Terms. Time divides into numbered terms. Each term has at most one leader. Terms increase monotonically.
Election. Followers start an election timer (randomized 150–300ms). If no heartbeat from a leader before timeout, become candidate → increment term → vote for self → ask peers. A candidate with votes from a majority of nodes becomes leader.
Log replication. Client sends write to leader. Leader appends to its log, ships to followers. Once majority of followers have persisted, leader commits and tells followers. Followers apply to state machine in order.
Safety guarantee. A committed entry is never lost or overwritten. Even if the leader dies, the new leader will have it (because the old leader replicated to a majority before committing, and the new leader got votes from a majority → the two majorities overlap).

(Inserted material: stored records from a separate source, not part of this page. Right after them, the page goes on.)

Computed values

orthorhombic ZrHfO<sub>4</sub> (space group Cmmm); PBE; calculated density 7.166 g/cm³; average nearest-neighbor distance 2.100 Å; lattice parameter a 6.896 Å; b-axis length 6.911 Å; unit cell dimension c 3.245 Å; average Hf-site bond length (6 nearest neighbors) 2.099 Å
ZnSO4 (space group F-43m); PBE; enthalpy of formation -1.4 eV per atom; vs expt.: ZnSO4 (phase not stated): formation enthalpy = -982.8 kJ/mol (298 K, anhydrous)
orthorhombic InYTeSe (space group Ima2); SevenNet-l3i5 (machine-learned potential) (remark: without LO-TO splitting); highest optical phonon frequency at Γ 199 1/cm
ilmenite-type ZnSiO3 (space group R-3); PET-MAD-S 1.6 (machine-learned potential); average volume per atom 9 Å3/atom; vs expt.: ZnSiO3 (C2/c): volume = 11.05 Å³/atom (diffraction)
MgTaNbO6 (space group P-421m); HSE06@PBE; computed E<sub>gap</sub> 4.3 eV
hexagonal Ru<sub>4</sub>GeSi (space group P-6m2); PBEsol; net spin moment 0.2 Bohr magnetons per atom
Sb2Se2Te, sheet, +1.5% biaxial strain in its plane; HSE06@PBE; valence band maximum below the vacuum level 5.8 eV
cuprite Cu<sub>2</sub>O; r2SCAN; average volume per atom 13 Å3/atom; vs expt.: volume = 12.97 Å³/atom (diffraction)
SnGeSi10 (space group Cm); PBEsol (remark: doubtful: the gap is so narrow that the bands may be inverted); average electron effective mass 0.30 m₀
WTe<sub>2</sub>, two-dimensional (2D) nanosheet, +4% in-plane uniaxial strain perpendicular to the shortest lattice vector, other dimensions fixed; PBE (remark: doubtful); strain energy 19.70 meV per atom
Sn7Ge3Si6 (space group Pm), +1.5% biaxial strain in the (010) plane; PBEsol; computed E<sub>gap</sub> 0.0 eV
tetragonal Co<sub>2</sub>Ni<sub>9</sub>ZnO<sub>16</sub> (space group P-4m2); PBE+U; average volume per atom 10 Å3/atom
orthorhombic MnFe<sub>2</sub>CoNi<sub>8</sub> (space group Pmm2); PET-OMat-S (machine-learned potential); bulk elastic modulus 171 GPa
orthorhombic Hf<sub>2</sub>Zr<sub>2</sub>TiN<sub>5</sub> (space group Immm), under biaxial strain of -3% in the (010) plane, other dimensions fixed; r2SCAN; density of electronic states g(E) within roughly 0.2 eV on either side of the Fermi level 0.302 states/eV per atom; strain energy 49.30 meV per atom; avg. in-plane stress (+ = tension) -24.97 GPa
orthorhombic Ti<sub>3</sub>MoN<sub>2</sub> (space group Imm2), under biaxial strain of -3% in the (001) plane, other dimensions fixed; PBE; computed E<sub>gap</sub> 0.0 eV
Ga4N3Sb (space group Amm2); GFN1-xTB (tight binding); average volume per atom 17 Å3/atom
trigonal Au<sub>2</sub>PbSnO<sub>4</sub> (space group P-3m1); MACE-MPA-0 (machine-learned potential); Hill shear modulus 22.96 GPa; Young's modulus (Voigt–Reuss–Hill average) 61.72 GPa; elastic stiffness constant C<sub>11</sub> 91.56 GPa; elastic stiffness constant C<sub>12</sub> 46.79 GPa; elastic stiffness constant C<sub>13</sub> 44.33 GPa; elastic stiffness constant C<sub>33</sub> 151.0 GPa
tetragonal NbAs (space group I4<sub>1</sub>md), (001) in-plane biaxial strain of +2.4%; CHGNet 0.3.0 (machine-learned potential); lowest ω<sub>opt</sub>(Γ) (< 0 if imaginary) 83.34 1/cm
cubic NiMo (space group Pm-3m); PBE; calculated density 9.599 g/cm³; average nearest-neighbor distance 2.590 Å; lattice parameter a 2.991 Å; average Mo-site bond length (8 nearest neighbors) 2.590 Å
Li2SrGa2 (space group I4/mmm); PBEsol; bulk elastic modulus 32 GPa
pyrochlore Lu<sub>2</sub>Ti<sub>2</sub>O<sub>7</sub> (space group Fd-3m), at 4 GPa; HSE03; computed E<sub>gap</sub> 4.0 eV
rhombohedral TaSiGe<sub>2</sub> (space group R3m); LDA+SOC; density of electronic states g(E) within roughly 0.2 eV on either side of the Fermi level 0.672 states/eV per atom; ⟨v<sub>F</sub>⟩ 2.713 10⁵ m/s
tetragonal CuGaO<sub>2</sub> (space group P4mm); r2SCAN+rVV10; density of electronic states g(E) within roughly 0.2 eV on either side of the Fermi level 0.343 states/eV per atom; ⟨v<sub>F</sub>⟩ 5.280 10⁵ m/s
tetragonal Nb<sub>4</sub>WSi (space group P4/mcc), at the lattice parameters of Nb<sub>4</sub>FeSi; PBE; average nearest-neighbor distance 2.567 Å; average W-site bond length (10 nearest neighbors) 2.695 Å
trigonal Sr<sub>2</sub>HfSnS<sub>6</sub> (space group P-3m1); PBEsol; hole eff. mass (directional harmonic avg.) 0.591 m₀
Ba2TaSnO6 (space group P4/mmm); LAK; density of electronic states g(E) within roughly 0.2 eV on either side of the Fermi level 0.096 states/eV per atom
tetragonal PbCdS<sub>2</sub> (space group P4/mmm), at 1.5 GPa; PBE; average volume per atom 23 Å3/atom
monoclinic WVSe<sub>4</sub> (space group P2<sub>1</sub>/c), FM; r2SCAN+rVV10; density of electronic states g(E) within roughly 0.4 eV on either side of the Fermi level 0.470 states/eV per atom; electron spin polarization in an energy window around E<sub>F</sub> -4.14 %; maximum atom-resolved spin moment 1.656 Bohr magnetons
CdHg4SSe4 (space group Imm2); PET-MAD-S 1.6 (machine-learned potential); bulk elastic modulus 48 GPa
monoclinic Sn<sub>4</sub>Se<sub>3</sub>Te (space group Pm), at the lattice parameters of Ge<sub>4</sub>Se<sub>3</sub>Te; rev-vdW-DF2; density of electronic states g(E) within roughly 0.2 eV on either side of the Fermi level 0.070 states/eV per atom
hexagonal HfVAlC (space group P-6m2), ordered P3m1 structure with 0% unlike-atom pairs; MACE-MPA-0 (machine-learned potential); Hill shear modulus 100.3 GPa; Young's modulus (Voigt–Reuss–Hill average) 248.7 GPa; largest normal-mode wavenumber at the simulation cell's Brillouin-zone center 540.9 1/cm; E<sub>rel</sub> (reference: P-3m1 ordering, 0% unlike pairs) -8.566 meV per atom
cubic Cr<sub>3</sub>Si (space group Fm-3m), under biaxial strain of +3% in the (110) plane, other dimensions fixed; PBEsol (remark: doubtful); computed E<sub>gap</sub> 0.0 eV; vs expt.: unstrained Cr3Si (A15, Pm-3n): band gap = 0 eV (metallic, no gap)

Raft Log ReplicationMermaid
sequenceDiagram
participant C as Client
participant L as Leader
participant F1 as Follower 1
participant F2 as Follower 2
C->>L: write(x=5)
L->>L: append to log (uncommitted)
par Replicate
L->>F1: AppendEntries(x=5)
F1-->>L: ok
and
L->>F2: AppendEntries(x=5)
F2-->>L: ok
end
Note over L: Majority ack → commit
L->>L: apply to state machine
L-->>C: success
L->>F1: AppendEntries(commit-idx=N)
L->>F2: AppendEntries(commit-idx=N)
F1->>F1: apply to state machine
F2->>F2: apply to state machine
Term Progression — Leader Failure & Re-ElectionMermaid
sequenceDiagram
participant L as Leader (term 1)
participant F1 as Follower 1
participant F2 as Follower 2
Note over L,F2: Term 1 — normal commit (~2ms)
L->>F1: heartbeat
L->>F2: heartbeat
F1-->>L: ack
F2-->>L: ack
Note over L: Leader crashes
Note over F1,F2: Election timeout fires (random 150-300ms)
F1->>F1: become Candidate, term=2, vote self
F1->>F2: RequestVote(term=2)
F2-->>F1: voteGranted
Note over F1: Majority (2/3) → Leader of term 2
Note over F1,F2: Term 2 — new leader resumes
F1->>F2: AppendEntries(term=2)
F2-->>F1: ack
Note over F1,F2: Election + recovery: ~300-500ms total
~2 ms
in-region commit (1 RTT to majority)
100-200 ms
cross-region commit
150-300 ms
election timeout (randomized)
~500 ms
total recovery from leader loss
04
Paxos vs Raft vs Zab
Algorithm
Origin
Used in
Notes
Paxos
Lamport, 1989
Chubby, Spanner, etcd (legacy)
Famously hard to understand. Many production variants (Multi-Paxos, EPaxos).
Raft
Ongaro & Ousterhout, 2014
etcd, Consul, CockroachDB, TiKV, RabbitMQ Streams
Designed for understandability. 90% of new systems pick Raft.
Zab
Zookeeper, 2008
Apache Zookeeper
Predates Raft. Very similar structure — leader-based, majority acks.
Viewstamped Replication
Oki & Liskov, 1988
Research, some fault-tolerant systems
Pre-Paxos academic work. Influenced both Paxos and Raft.
05
What consensus costs
Every write needs majority acknowledgment. 5-node cluster → at least 3 must ACK. One slow node is fine; two down and you're stalled.
Write latency = leader + slowest of the majority. Typically 1–5ms in-region; 100+ ms cross-region. Put consensus groups in one region.
Odd-numbered clusters. 3 or 5 nodes, not 4. An even cluster has no majority advantage (3-vs-3 split both sides lose).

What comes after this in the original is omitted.